I have used with some success a huge mmaped file as persistent memory to store my data. It's not exactly using disc as sequential device, that depends on the application and data locality. There are just a few tools available to support that scheme.
So, how do write-intensive sites like LiveJournal handle their updates? I was under the impression that LJ was all memcached + sharding + master/master pairs for the shards.
How do you handle features that rely on frequent UPDATE statements, like say a hitcounter? Is UPDATE LOW PRIORITY (MySQL) enough, or should you work out some application-specific caching/batching mechanism and perform all your updates at once?
Ram disks (like www.texmemsys.com) for the log device are a way of speeding up traditional rdbms'. They cost a bit, but You get to keep all the 'cool' database features while minimizing the sync log write bottleneck.
Such architectures are also easier to explain to auditors if Your app is of a financial nature.
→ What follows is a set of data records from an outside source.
DFT results

α-AlF3(11-20), reaction Al(hfac)3* → Al vacancy + Al(hfac)3(g) at a top Al atom (originally bonded to 5 F), 1.39 nm² cell by HSE06-D3(BJ)//r²SCAN+rVV10 (remark: not checked against measurements; a state may be metastable) => desorption energy of the etch product 2.36 eV
bare bixbyite In2O3(111), reaction InCl3(CO)* + 3 H* (on O) → In vacancy holding 3 H + InCl3(CO)(g) at a top In atom (originally bonded to 5 O), 1.78 nm² cell by RPBE//r²SCAN+rVV10 (remark: not checked against measurements; a state may be metastable; the last uptake includes an O atom's return to its site) => desorption energy of the etch product 0.81 eV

Computed values

Formula & Symmetry & Method & DOS at the Fermi level [per eV per atom] \\
\hline
Y₂Ni₆B & R-3m, #166 & r2SCAN & 0.37 \\
Pu₃Br₃Cl₄ & I-43d, #220 & r²SCAN+U & 1.21 \\
ScIrSn & P-62m, #189 & r2SCAN & 0.45 \\
La₂Ir₄AsP₃ & P-4m2, #115 & r2SCAN & 0.41 \\
VIr₃Al₂ & P4/mmm, #123 & r2SCAN & 0.28 \\
ZrPd₂Cd & Fm-3m, #225 & r2SCAN & 0.61 \\
V₄FeRh & P4/mmm, #123 & r2SCAN & 0.76 \\
Ca₃Ge₃Si & C2/m, #12 & r2SCAN & 0.39 \\
DyPt8P2 & C2/m & r2SCAN & 0.40 \\
Y₆SbP₂Te₃ & C2/m, #12 & r²SCAN+rVV10 & 0.29 \\
ZrCo2B2 & P21/m & r2SCAN & 0.48 \\
Ba₃Pd₇Al₂ & R-3m, #166 & r2SCAN & 0.36 \\
YCo₄Zn & F-43m, #216 & r2SCAN & 1.01 \\
V₅W₅Si₆ & Amm2, #38 & r2SCAN & 0.66 \\
Pd8GeSb2 & Immm & r2SCAN & 0.32 \\
TiPd8Al2 & Immm & r2SCAN & 0.42 \\
Pd₇SnSe₂ & I4/mmm, #139 & r2SCAN & 0.60 \\
CaAg3 & Pmmn & r2SCAN & 0.34 \\
LiCrAl6 & P4/mmm & r2SCAN & 0.22 \\
Rh5Ir & C2/m & r2SCAN & 1.16 \\
BaCoGa₆ & P4/mmm, #123 & r2SCAN & 0.32 \\
GdThAs2 & R-3m & r²SCAN+rVV10 & 0.38 \\
La₂Ir₃AgGe₄ & P-4m2, #115 & r2SCAN & 0.47 \\
Mg₃Cu₂ & R-3, #148 & r2SCAN & 0.33 \\
Au₈Ga₂Si & C2/m, #12 & r2SCAN & 0.27 \\
Nd2NiGa12 & P4/nbm & r2SCAN & 0.23 \\
Zr₆Os₇Al₁₆ & Fm-3m, #225 & r2SCAN & 0.55 \\
Co7Rh3 & C2/m & r2SCAN & 0.78 \\
Ba₂Pd₄Bi₃As & P-4m2, #115 & r²SCAN+rVV10 & 0.54 \\
BaIr₆Al₁₂ & R-3m, #166 & r2SCAN & 0.28 \\
In₅Pb₃ & P4/mmm, #123 & r2SCAN & 0.51 \\
HoReB₄ & Pbam, #55 & r2SCAN & 0.25 \\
DFT results

Task: estimate the r2SCAN+rVV10 result for RbRh(SO4)2 [C2/m].
Answer: magnetic moment 0.00 μB/atom

Task: estimate the r2SCAN+U+rVV10 result for BaVO3 [Cmc21, no. 36].
Answer: mean atomic volume 17.2 Å^3/atom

Calculated properties

Cu3VSeS3 (R3m, No. 160) by r²SCAN -> strongest Raman line 338 cm-1, strongest Raman line percent of area 29, strongest Raman line efficiency 2000 ×10⁻⁹ per cm per sr, total Raman efficiency 6900 ×10⁻⁹ per cm per sr, mean electronic permittivity 7.07
Sr6CaZr(BO3)6 (R-3), holes by HSE06 + spin-orbit coupling (remark: The holes are so heavy that they may hop rather than move in bands, which the calculation assumes) -> Seebeck coefficient at 600 K (doping 1e+18 per cm³) 812 μV/K, Seebeck coefficient at 600 K (doping 1e+19 per cm³) 614 μV/K, Seebeck coefficient at 600 K (doping 1e+20 per cm³) 416 μV/K, Seebeck coefficient at 600 K (doping 1e+21 per cm³) 216 μV/K
LiNO3·3H2O (Cmcm, No. 63), n-type conduction by HSE06 + spin-orbit coupling -> Seebeck coefficient at 600 K (doping 1e+18 per cm³) -716 μV/K, Seebeck coefficient at 600 K (doping 1e+19 per cm³) -517 μV/K, Seebeck coefficient at 600 K (doping 1e+20 per cm³) -320 μV/K, Seebeck coefficient at 600 K (doping 1e+21 per cm³) -133 μV/K
Sr5SnSe6 (C2/m, No. 12), n-type conduction by HSE06 + spin-orbit coupling -> Seebeck coefficient at 600 K (doping 1e+18 per cm³) -580 μV/K, Seebeck coefficient at 600 K (doping 1e+19 per cm³) -382 μV/K, Seebeck coefficient at 600 K (doping 1e+20 per cm³) -193 μV/K, Seebeck coefficient at 600 K (doping 1e+21 per cm³) -50 μV/K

DFT-r2SCAN gives Mg4NiGa12 [Im-3m] an E_f of -0.09 eV per atom.

r2SCAN+rVV10 gives silver aluminum selenide [P2₁2₁2₁] an E_f of -0.70 eV per atom.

I am not affiliated with this or any other storage vendor.
--Stuki
Really great writeup Paul. I've been preaching "memory is magic" for the last couple years now -- since the capacity:price ratio got so good. Now I have a nice non-fluffy hacker post to send people to.
If there's any silver bullet to scaling most web apps it's properly utilizing gobs of memory. Pushing bytes from memory to your NIC is a pretty damn efficient operation.
A challenge in a pure version of a log-structured
database is reclaiming space from the log when data
is no longer needed. Sometimes you don't need to,
as in Venti ( http://citeseer.ist.psu.edu/531029.html ).
I wonder what would happen if you use ZFS on top of a flash memory drive and replace/add a SQL layer next to the ZPL layer. In theory, you'd get transactions and checksums for free and possibly your sequential writes as well.